The Battle of the Deficit Bulge Has Been Won

10/9/14
 
   < < Go Back
 
from The Daily Beast,
10/6/14:

Down two-thirds since the 2009 peak, the issue that once dominated the headlines—and pundits’ airtime—is vanishing as a political and real-world phenomenon.

Remember the deficit? The mismatch between annual revenues and spending, which ballooned to a record $1.412 trillion in fiscal and was threatening to destroy America? The subject of a dozen-odd panels, commissions, marathon negotiating sessions? The horrific force that was going to turn America into the next Greece? The gigantic iceberg the United States was steaming toward?

Well like many icebergs today, it’s melting—as a political issue and as a real-world phenomenon.

Fiscal year 2014 ended last week, on September 30. And while we won’t get the final numbers until later this week, the numbers are essentially in. Through the first 11 months, the deficit was $589 billion, compared with $755 billion in the first 11 months of fiscal 2013, a decline of 22 percent. But that understates the progress. In months when corporations and individuals have to file quarterly income tax payments—January, April, June, and the current month, September—the government typically turns a profit. In September 2013, the government reported a surplus of $75.1 billion. The surplus for this September should be even higher. Why? According to the Daily Treasury Statement of September 30, government collections of combined individual and corporate income taxes were up about 16 percent in September 2014 from September 2013. A monthly surplus of $100 billion for September would bring the final deficit for the year to $491 billion—a decline of nearly 28 percent from fiscal 2013, and a two-third decline from the peak year of 2009. (Historical deficit figures can be seen here.)

Now, $491 billion—for simplicity’s sake, let’s just call it $500 billion—is still a very large number.
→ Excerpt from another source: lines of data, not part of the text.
Simulation summary

## tantalum monoboride (space group Cmcm), (001) surface
PBEsol results
work function: 3.71 eV
expt.: TaB (Cmcm): work function = 2.9 eV

## 4H-barium ruthenate (space group P63/mmc)
r2SCAN results
bulk modulus: 110 GPa

## Zr2TiN2 (space group C2/m)
r2SCAN results
shear modulus: 123 GPa
Young's modulus: 307 GPa

## wurtzite cobalt(II) oxide (space group P63mc)
spin-polarised G0W0@HSE06 (with r²SCAN+U's spin-orbit coupling added) results
splitting of the conduction edge between the spins by G0W0 from HSE06 with spin-orbit coupling: 0.00 eV
band gap by G0W0 from HSE06 with spin-orbit coupling: 2.56 eV
margin from the conduction edge up to the lowest empty d level by G0W0 from HSE06 with spin-orbit coupling: 1.71 eV

## IrSbTe (space group P213)
HSE06+D3 results
calculated least direct gap: 1.58 eV
calculated band gap with spin-orbit coupling: 1.09 eV
density: 11.60 g/cm³
energy above competing phases: -142 meV/atom
expt.: density = 11.2 g/cm³ (pyrite type, 298 K, ordered, X-ray density)

## strontium lutetium oxide (space group Pnma)
r2SCAN results
formation energy: -3.63 eV per atom

## RaSbO2Cl (space group Cmcm), pH: 7
a Pourbaix diagram (r²SCAN+rVV10, with tabulated energies of ions and oxides) results
driving force to decompose in water at pH 7 and 1.23 V: 0.47 eV per atom
share of its atoms other than O and H that dissolve or leave as gas at pH 7 and 1.23 V: 100 %
volume of the solids with oxygen that it turns into at pH 7 and 1.23 V, over its own: 0.0

## Zr2Rh5Ga intermetallic (space group P4/mmm), (111) surface
r2SCAN results
surface energy: 2.29 J/m²

## BaBS3 (space group P1)
r2SCAN results
volume: 25.8 Å³ per atom

## HfNbSn intermetallic (space group I4/mmm)
r2SCAN results
net magnetic moment: 0.00 μB per atom

## Pb3SnTe4 (lead tin telluride) (space group Pm-3m), (310) surface
r²SCAN+rVV10 results
surface energy: 0.41 J/m²

## Sr2(CN2)F2 (space group P-3m1)
r2SCAN results
shear modulus: 14 GPa
Young's modulus: 39 GPa

## strontium hexafluorozirconate (space group Cmme)
r2SCAN results
formation energy: -4.16 eV per atom

## LiZrGe (space group P4/nmm)
r2SCAN results
volume: 17.6 Å³ per atom

## Sc3Ni4Si4 (space group Immm)
r2SCAN results
net magnetic moment: 0.00 μB per atom

## ScGeTe4 (space group C2/m)
r²SCAN0 results
calculated least direct gap: 1.21 eV
density: 4.61 g/cm³
energy above competing phases: 78 meV/atom

## TlY(BO3)2 (space group R-3)
a learned potential, quasi-harmonic to first order, on a structure that the potential relaxed and DFT didn't results
mean linear thermal expansion at 300 K by a learned potential: 3.1 10⁻⁶/K
mean linear thermal expansion from 300 to 1000 K by a learned potential: 4.2 10⁻⁶/K
mean Grüneisen parameter at 300 K by a learned potential: 0.59
thermal pressure coefficient at 300 K by a learned potential: 1.37 MPa/K
thermal expansion along a at 300 K by a learned potential: -1.0 10⁻⁶/K
thermal expansion along b at 300 K by a learned potential: -1.0 10⁻⁶/K

## EuScGe (europium scandium germanide) (space group I4/mmm)
r2SCAN results
shear modulus: 37.8 GPa
Young's modulus: 91 GPa

## CuVP2S6 (space group P1)
HSE06 results
calculated least direct gap: 2.02 eV

## In2SbP (space group I-42d)
r²SCAN+rVV10 results
net magnetic moment: 0.00 μB per atom

## Hf3Ge2 (hafnium germanide) (space group P4/mbm)
r2SCAN results
density: 12.06 g/cm³
cohesive energy: 6.13 eV/atom
states at Fermi level: 0.606 per eV per atom

## double perovskite Ba2MnMoO6
r²SCAN+U results
net moment per magnetic atom with spins free to turn: 0.00 μB

## Ca3GeN3 (space group R-3)
derived from r²SCAN and from the RPA on formation and cohesion (on r²SCAN's orbitals) results
disagreement between the RPA's formation energy and the functional's: 0.097 eV per atom

## Ca2SF2 (space group P-3m1)
HSE06 results
calculated least direct gap: 4.77 eV

## SrCa2O3 (strontium calcium oxide) (space group P-3m1)
diffusion Monte Carlo on cohesion (with LDA's fixed nodes, against r²SCAN) results
correction by diffusion Monte Carlo to the cohesive energy: -0.15 eV per atom

## NaAgCdS2 (space group P3m1)
r²SCAN+rVV10 results
bulk modulus: 41 GPa

## Cu2NiSiO5 (space group C2/m)
r²SCAN+U results
calculated least direct gap: 0.26 eV

## orthorhombic LaFeO3 (space group Pnma)
derived from the RPA on the spins' coupling (on r²SCAN+U's orbitals) results
lead of the best antiparallel order over parallel spins by the RPA: 210 meV per magnetic atom

## K2Mg3H8 (potassium magnesium hydride) (space group Cmmm)
r2SCAN results
net magnetic moment: 0.00 μB per atom

## strontium hexafluorosilicate (space group Fm-3m)
r2SCAN results
bulk modulus: 58 GPa

## HgCd7Te8 (mercury cadmium telluride) (space group F-43m)
r2SCAN results
electronic permittivity by r2SCAN: 8.12

## ZrTiC (space group C2/m)
r2SCAN results
net magnetic moment: 0.00 μB per atom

Simulation summary

In-site-doped InAs (F-43m) with 5.6×10²⁰ Be atoms per cm³ (3.12% of that sublattice), periodic array of neutral dopants, at the undoped r2SCAN+rVV10 lattice, no spin-orbit coupling; TASK on r2SCAN geometries (remark: not checked against measurements); rms hole–defect scattering matrix element of the dopant multiplied by supercell volume Ω, for q = 0.52 Å⁻¹ at 0.24 eV from the valence band maximum: 38 eV Å³
alpha-quartz SiO2, interstitial Si (Si_i), net spin 0 μB at charge +2 and 1 μB at charge +1, in a metastable form at charge +1; r2SCAN + one-dimensional multiphonon theory with HSE06 coupling (remark: one vibration describes it poorly; from an extrapolated curve; other routes probably dominate; depends on where the coupling is taken; such values missed their lab check badly, and real capture can be far faster); direct nonradiative multiphonon electron capture cross section at T = 300 K, initial charge state +2: 3.8e-15 cm²
aqueous [Al(C2O4)(OH)(H2O)3], octahedral, singlet, ligand bound by 2 carboxyl O; ligand, in any protonation state: oxalate; ωB97M-V/SMD//B3LYP-D4 with no outer waters; energy of the highest occupied molecular orbital: -10.035 eV; LUMO level (possibly a diffuse orbital): 0.524 eV; implicit solvation energy: -250.2 kJ mol⁻¹; total dipole moment: 18.89 D
tetragonal (P42/nmc) HfO2 with Ta on 12.5% of the cation sites and compensating vacancies on 3.12% of the cation sites, stress-free, one quasi-random Hf27Ta4O64 cell; HSE06 on r2SCAN+rVV10 geometries (remark: the same calculation in r2SCAN+rVV10 missed its lab check; the tetragonal cell is distorted, and is tetragonal only on average); energy difference from the polar Pca2_1 phase, E − E(Pca2_1): 39.1 meV per formula unit
a-Ga2O3 containing one V_O, 180-atom sample no. 5, Fermi level at the conduction band minimum, against ½O2; HSE06 (relaxed in HSE06) (remark: a learned potential made the glass; not checked against measurements; corrected for the glass's own relaxation); formation energy E^f[X^q] of the lowest-energy site, q = +2: 3.19 eV; formation energy E^f[X^q] of the lowest-energy site, q = 0: 2.74 eV
the reaction SiF3N(CH3)2* → N(CH3)2* + SiF3* on Si-terminated NbSi2(10-12); rev-vdW-DF2 (remark: this method missed its lab check; DFT didn't follow the whole path); forward barrier E_a,fwd, referenced to the adsorbed reactant: 0.56 eV; energy of the activated complex relative to the reactant in the gas phase: -0.01 eV
gas-phase dissociation StBu → tBu + S, parent molecule: tert-butanethiyl radical; CCSD(T)//ωB97X-D3(BJ) (remark: not checked against measurements); bond dissociation energy at 0 K: 2.94 eV
the gas-phase dissociative ionization e⁻ + SnBrI → SnBr⁺ + I + 2 e⁻; CCSD(T)//ωB97X-D3(BJ) (remark: not checked against measurements); thermochemical reaction threshold ΔE(0 K): 9.71 eV
bare Co(0001), C atom (in C6H6N; bonded to N and 2 C, and to Co of the surface) of the adsorbed product of the step aniline → NHPh* + H* (aniline dissociates at a bond to H), coverage 1.19 per nm²; RPBE ΔSCF on r2SCAN+rVV10 geometries (remark: not checked against measurements; the product may have lower forms); core-level C 1s binding-energy shift (relative to C bonded to N and 2 C in gaseous aniline, after adding the adsorbate-free surface's work function): -1.13 eV
adsorbate-free Ir (111) facet, C atom (in C6H18N3Sn; bonded to 3 H and N; one of 6 alike) of reacted Sn(NMe2)4 (split into C6H18N3Sn (on Ir) and C2H6N (on Ir)), coverage 0.98 per nm²; r2SCAN+rVV10 (remark: other products may be lower); minimum bond distance r_min(C–H): 1.09 Å; max. C-H bond distance: 1.10 Å; bonded C–N distance: 1.47 Å; vertical distance above the highest heavy atom of the adsorbate-free surface: 2.9 Å
WHF5 + H → WF5 + H2 reaction with all species adsorbed on W(110); r2SCAN+rVV10//rev-vdW-DF2 (remark: the same calculation in rev-vdW-DF2 missed its lab check; only an estimate, as no saddle converged); transition-state energy relative to the separately adsorbed reactants: 0.78 eV
the gas-phase reaction HfCpCl3 + Si(NH2)3 → HfCpCl2 + SiCl(NH2)3, second reactant: a molecular model of a K centre, which is a threefold Si with an unpaired electron; surface modeled: silicon nitride; PW6B95-D3(BJ)//ωB97X-D3(BJ) (remark: not checked against measurements; strong spin-orbit coupling is left out); enthalpy change from reactants to products at 298 K: -7.8 kJ mol⁻¹
monoclinic (P21/c) Hf0.5Zr0.5O2 with Be on 3.12% of the cation sites and compensating vacancies on 1.56% of the O sites, stress-free, one quasi-random Zr16Hf15BeO63 cell; HSE06 on r2SCAN+rVV10 geometries (remark: not checked against measurements); calculated band-gap energy (counting any defect levels): 5.26 eV
unsupported 6-cation-layer (101) slab cleaved from ferroelectric o-Hf0.5Zr0.5O2 (Pca21), polar axis c, Hf and Zr in alternate planes, bare; r2SCAN+rVV10 (remark: this method missed its lab check); Δd_1,2/d_bulk (cation layers counted from the positive-polarization face): -5.3 %; Δd_2,3/d_bulk (cation layers counted from the positive-polarization face): 4.9 %; Δd_3,4/d_bulk (cation layers counted from the positive-polarization face): 9.1 %; Δd_4,5/d_bulk (cation layers counted from the positive-polarization face): 5.7 %; Δd_5,6/d_bulk (cation layers counted from the positive-polarization face): -10.7 %
Hf5Rh2In4 in Pbam, r2SCAN structure, axes c < a < b; PBEsol + Boltzmann transport with a constant mean free path (remark: the same calculation in r2SCAN missed its lab check; the mean Hall coefficient's sign depends on the scattering that is assumed; may not be converged; so anisotropic that a polycrystal's value can lie far from the mean); normal Hall coefficient at 295 K (low field along a, negative for n-type conduction): -7.04 ×10⁻¹⁰ m³/C; ordinary Hall coefficient for B ∥ b and ω_cτ ≪ 1 at 295 K (R_H < 0 for electrons): -5.41 ×10⁻¹⁰ m³/C; low-field ordinary Hall coefficient R_H at 295 K for B ∥ c: -19.7 ×10⁻¹⁰ m³/C; orientationally averaged weak-field ordinary Hall coefficient at 295 K: -10.7 ×10⁻¹⁰ m³/C
a-InGaZnO4 model prepared by cooling at 3 K/ps, O atom (bonded to 1 In, 1 Ga and 1 Zn; 3.81 Å from the defect) at an O vacancy holding one H (charge -1; as H on metal; the missing O was bonded to 2 In and 1 Zn; nearest metals In at 1.8 Å, In at 1.8 Å, Zn at 2.0 Å, Ga at 3.0 Å and Ga at 3.4 Å); r²SCAN (remark: such values missed their lab check; a learned potential made the glass; metals trap two of the electrons, and in HSE06 such forms are almost never as stable as charge +1); ¹⁷O quadrupolar coupling constant C_Q: 3.73 MHz; η (EFG): 0.26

Calculations on Ba1 Co1 Mg1 N2 [C2/m, #12] with DFT-HSE06 yield a computed smallest direct band-gap energy E_g,dir of 1.72 eV. With HSE06+D3, we obtain for LaWN3 [R3c] a computed smallest direct band-gap energy E_g,dir of 2.17 eV, a ρ_calc of 9.74 g/cm^3 and a formation energy ΔE_cp relative to the most competing phases of -97 meV per atom. Experiment gives it a smallest direct gap of 2.2 eV (powder). Calculations on Ca3 Ir2 O9 [R-3c, #167] with DFT-HSE06 yield a computed smallest direct band-gap energy E_g,dir of 2.08 eV and a computed E_g (with SOC) of 1.78 eV. With DFT-HSE06, we obtain for Ge2TeS2 [Cc] a computed smallest direct band-gap energy E_g,dir of 2.24 eV. Calculations on In1 K2 Na1 Sb2 [Cmce, #64] with DFT-HSE06 yield a computed smallest direct band-gap energy E_g,dir of 1.27 eV. Calculations on CuInGeS4 [I-4] with DFT-HSE06 yield a computed smallest direct band-gap energy E_g,dir of 2.41 eV. With DFT-HSE06, we obtain for Ba1 N2 Zr1 [P4/nmm, #129] a computed smallest direct band-gap energy E_g,dir of 2.01 eV. Experiment gives Ba1 N2 Zr1 (P4/nmm) a smallest direct gap of 1.99 eV (298 K, diffuse reflectance). With DFT-HSE06, we obtain for Ba2 O3 Zn1 [C2/c, #15] a computed smallest direct band-gap energy E_g,dir of 4.42 eV. With r2SCANh, we obtain for MgGeP2 [I-42d] a computed smallest direct band-gap energy E_g,dir of 2.18 eV, a computed E_g (with SOC) of 2.18 eV, a ρ_calc of 3.01 g/cm^3 and a formation energy ΔE_cp relative to the most competing phases of 3 meV per atom. In experiments on MgGeP2 (sphalerite, F-43m), the band gap is 2.0 eV and the density is 2.92 g/cm³ (298 K, X-ray). Calculations on C2 Ca1 Cd1 O6 [R-3, #148] with DFT-HSE06 yield a computed smallest direct band-gap energy E_g,dir of 6.35 eV and a computed E_g (with SOC) of 5.53 eV. With DFT-HSE06, we obtain for Al4SbAs3 [P-43m] a computed smallest direct band-gap energy E_g,dir of 1.36 eV. With DFT-HSE06, we obtain for Li4Ca2MgGe2N6 [C2/m] a computed smallest direct band-gap energy E_g,dir of 4.16 eV. With DFT-HSE06, we obtain for As1 In4 P3 [Amm2, #38] a computed smallest direct band-gap energy E_g,dir of 1.11 eV. With r2SCANh, we obtain for H4 Ni3 O5 [Pnma, #62] a computed smallest direct band-gap energy E_g,dir of 2.50 eV, a ρ_calc of 3.98 g/cm^3 and a formation energy ΔE_cp relative to the most competing phases of 42 meV per atom. With r2SCANh, we obtain for Sc2TiO5 [Cmc21] a computed smallest direct band-gap energy E_g,dir of 4.72 eV, a ρ_calc of 3.65 g/cm^3 and a formation energy ΔE_cp relative to the most competing phases of -5 meV per atom. With DFT-HSE06, we obtain for Bi2 O1 S2 [P4/nmm, #129] a computed smallest direct band-gap energy E_g,dir of 1.28 eV. Experimentally, it has an optical gap of 0.99 eV (from a Tauc plot that assumes a direct transition, at an unstated temperature, by diffuse reflectance, on a powder). With DFT-HSE06, we obtain for As1 Sb2 Se2 [C2/m, #12] a computed smallest direct band-gap energy E_g,dir of 0.52 eV. With DFT-HSE06, we obtain for Cu2 Hg1 Se1 Si1 Te3 [Cm, #8] a computed smallest direct band-gap energy E_g,dir of 0.82 eV, a computed E_g (with SOC) of 0.63 eV, a ρ_calc of 6.33 g/cm^3 and a formation energy ΔE_cp relative to the most competing phases of 15 meV per atom. Calculations on Al3 N4 Sc1 [Pmn21, #31] with DFT-HSE06 yield a computed smallest direct band-gap energy E_g,dir of 5.05 eV. With DFT-HSE06, we obtain for As2 Ce1 Li2 [P-3m1, #164] a computed smallest direct band-gap energy E_g,dir of 1.60 eV. Calculations on Hf1 Li2 O3 [Cmmm, #65] with DFT-HSE06 yield a computed smallest direct band-gap energy E_g,dir of 6.23 eV and a computed E_g (with SOC) of 5.71 eV. With DFT-HSE06, we obtain for As1 In1 S1 [Pnma, #62] a computed smallest direct band-gap energy E_g,dir of 1.61 eV. With DFT-HSE06, we obtain for Cu2 Mg1 S3 Si1 Te1 [Cm, #8] a computed smallest direct band-gap energy E_g,dir of 2.22 eV. With DFT-HSE06, we obtain for La3 N1 Te3 [Pnma, #62] a computed smallest direct band-gap energy E_g,dir of 1.35 eV, a computed E_g (with SOC) of 1.18 eV, a ρ_calc of 6.11 g/cm^3 and a formation energy ΔE_cp relative to the most competing phases of 33 meV per atom.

But context is everything.

Many of those who specialize in complaining about the size of the annual deficit have failed to grasp that deficits (and surpluses) are highly procyclical. That is to say, the factors that help drive the budget into deficit in the first place make them much worse. When markets crash and millions of people go out of work and companies rack up huge losses, tax collected on income, payrolls, and capital declines fall sharply. At the same time, spending on unemployment benefits and food stamps automatically rises. When things are really bad, the government spends a lot more on auto and bank bailouts and stimulus spending, and cuts taxes—further exacerbating the problem. That’s how we got trillion-dollar deficits.

But the same dynamic works in the opposite direction. The underlying economic factors that cause deficits to shrink often create circumstances that push them to shrink even faster. And that’s what is happening now. As the economy and labor market continually improved through 2012, 2013, and this year, taxes collected on earnings and income taxes rose steadily.

This is not to say that we should never worry about deficits. We still don’t collect enough revenues to pay for all the government we want—and for the benefits we have promised to people in the future. A shock or recession could send deficits spiraling much higher. Tax evasion by our largest corporations remain a big problem. The deficit hawks still have some work to do. But for now, the battle of the deficit bulge seems to have been won. It’s time to retire the phrase “trillion-dollar deficit” from our political vocabulary.